DB: Do you have any idea how much the price of bacon has gone up in the last four years? 

TMS: Do you?

DB: I can't waste time on trivia like that.  But I know that the average voter knows and he doesn't like it one bit. 

TMS: Speaking of bacon, aren't shrewd media pundits like you concerned about Trump's deranged rants, like the one where he connected the price of bacon to windmills?    

DB:  I'm more concerned about this empty glass. 

Trump's base remains firmly loyal, David says

TMS: Another double for Mr. Bloviator.  Now why isn't Trump's cognitive decline a legitimate issue in this campaign?

DB: You don't understand.  His base has heard him ramble like this for years and they are used to it.   

TMS: Isn't it the job of the media to point out when a candidate is manifestly unfit for office?    

DB:  Within the boundaries of objectivity and balance.  Why has Kamala done only one media interview since getting the nomination?  That's concerning to many observers.

TMS: Really?  Who?

DB:  Everyone who thinks they are entitled to an interview, obviously.   

TMS: Let's talk about the Vice Presidential nominees. What's your take on JD Vance?
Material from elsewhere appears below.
Calculated properties

At the mBJ level, a substitutional phosphorus impurity at the silicon site (P_Si) (next to 1 Ge and 3 Si) in ordered Ge₀.₂₅Si₀.₇₅ (Fmm2) (P doping level: 16.7%) shows a calculated maximum bandgap in the neighbourhood of the Fermi energy of 0.456 eV and a calculated E_LUMO − E_HOMO of 0.000 eV.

DB:  Vance helps Trump reach out to a key constituency – sad single guys who live in their mom's basement.  Vance is their hero. 

TMS: And Tim Walz?   

DB: Clearly he's on the ticket because Democrats have a serious problem with white men.
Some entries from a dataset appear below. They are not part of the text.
DFT results

| formula | symmetry | system | method | result |
|---|---|---|---|---|
| Al3Ru2 | I4/mmm, tetragonal | Co dopant on an Al site (Co_Al) (next to 6 Al and 8 Ru), 1 in every 15 substituted | r²SCAN | length of lattice vector a 3.074 Å; c 14.26 Å; mean distance between the dopant and its 14 nearest neighbours 2.779 Å; volume change per atom -0.305 % |
| In3Te4 | R-3m | - | LDA | density of states within about 0.4 eV of the Fermi energy 0.275 states/eV per atom |
| CdScCsCl6(11-20) | P312, trigonal | film 6.7 angstroms in thickness | r²SCAN | surface energy per unit area 0.18 J/m2 |
| La3In2Ge | P-3m1 | - | PET-MAD-S 1.6 (machine-learned potential) | elastic tensor component C44 14.20 GPa; Poisson's ratio (Voigt–Reuss–Hill average) 0.394; longitudinal wave speed c_L in a polycrystal 3.213 km/s; polycrystalline shear wave velocity 1.342 km/s; Debye temperature Θ_D from the average sound velocity 147.4 K |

Calculated properties

Calculations on an O vacancy in a stack of monoclinic HfO2(001) sandwiched between TiN(111) electrodes (in m-HfO2, 4.5 Å from the outermost atomic plane of the electrode at interface 1, coordinated by 3 Hf, 6.3×10¹³ cm⁻²) with LAK (remark: one site in one model; only its sign was checked against measurements) yield a shift of the electron barrier (positive if the effective work function rises) of -0.03 eV.
With HSE06 hybrid DFT, we obtain for H_O in the W(110)/m-HfO2(010)/W(110) stack (1.5 Å from the outermost electrode layer at interface 1, site with 1 Hf + 2 W nearest neighbours, areal density 9.4×10¹³ cm⁻²) (remark: one site in one model; includes another atom's leaving its site; only its sign was checked against measurements) a shift of the electron barrier (positive if the effective work function rises) of -0.04 eV.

TMS: You mean that white men are motivated by racism and misogyny?   

DB: That's because coastal elites are always demeaning them.
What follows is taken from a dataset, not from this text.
Calculated properties

compound & system & theory & remark & ε(0/-1) − E_VBM, 4H-SiC [eV] & 0/-1 charge-transition level with respect to the 4H-SiC CBM, positive below it [eV] & (0/-1) charge transition level above the VBM of amorphous SiO2 [eV] & CTL (0/-1) depth below the a-SiO2 CBM [eV] \\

TMS: As racist and misogynist?   

DB: They're just fun-loving frat boys at heart who are worried about what immigrants are doing to this country.

TMS: What are immigrants doing to this country?   

What white male voters want

DB: Trump's voters have a justifiable concern about letting in millions of people into this country who don't speak English.

TMS: What concern?  It's not like those loser guys are going to pick strawberries and change bedpans in nursing homes themselves

DB: They just want to go back to the good old days.

TMS: The good old days of coat-hanger abortions and enforced segregation? 

DB: Now you're catching on.  

TMS: We're almost out of money, uh, time.  Let's step back and ask if this horse-race coverage isn't obscuring the real issue facing the country this year.

DB:  The real issue?  What on earth are you babbling about? 

TMS: I'm talking about the fact that the future of American democracy is on the ballot.  The Republican candidate has previously tried to overthrow the government and promised to act like a dictator if elected.  Isn't that terrifying?   

DB: He's only going to be a dictator on day one. 

TMS: How many days do you need to dismantle democracy?

DB: The pressure is on Kamala to explain what's at stake this year. 

TMS: But not on you and your fellow pundits, it seems.  [Pays tab] Thank you, Mr. Bloviator.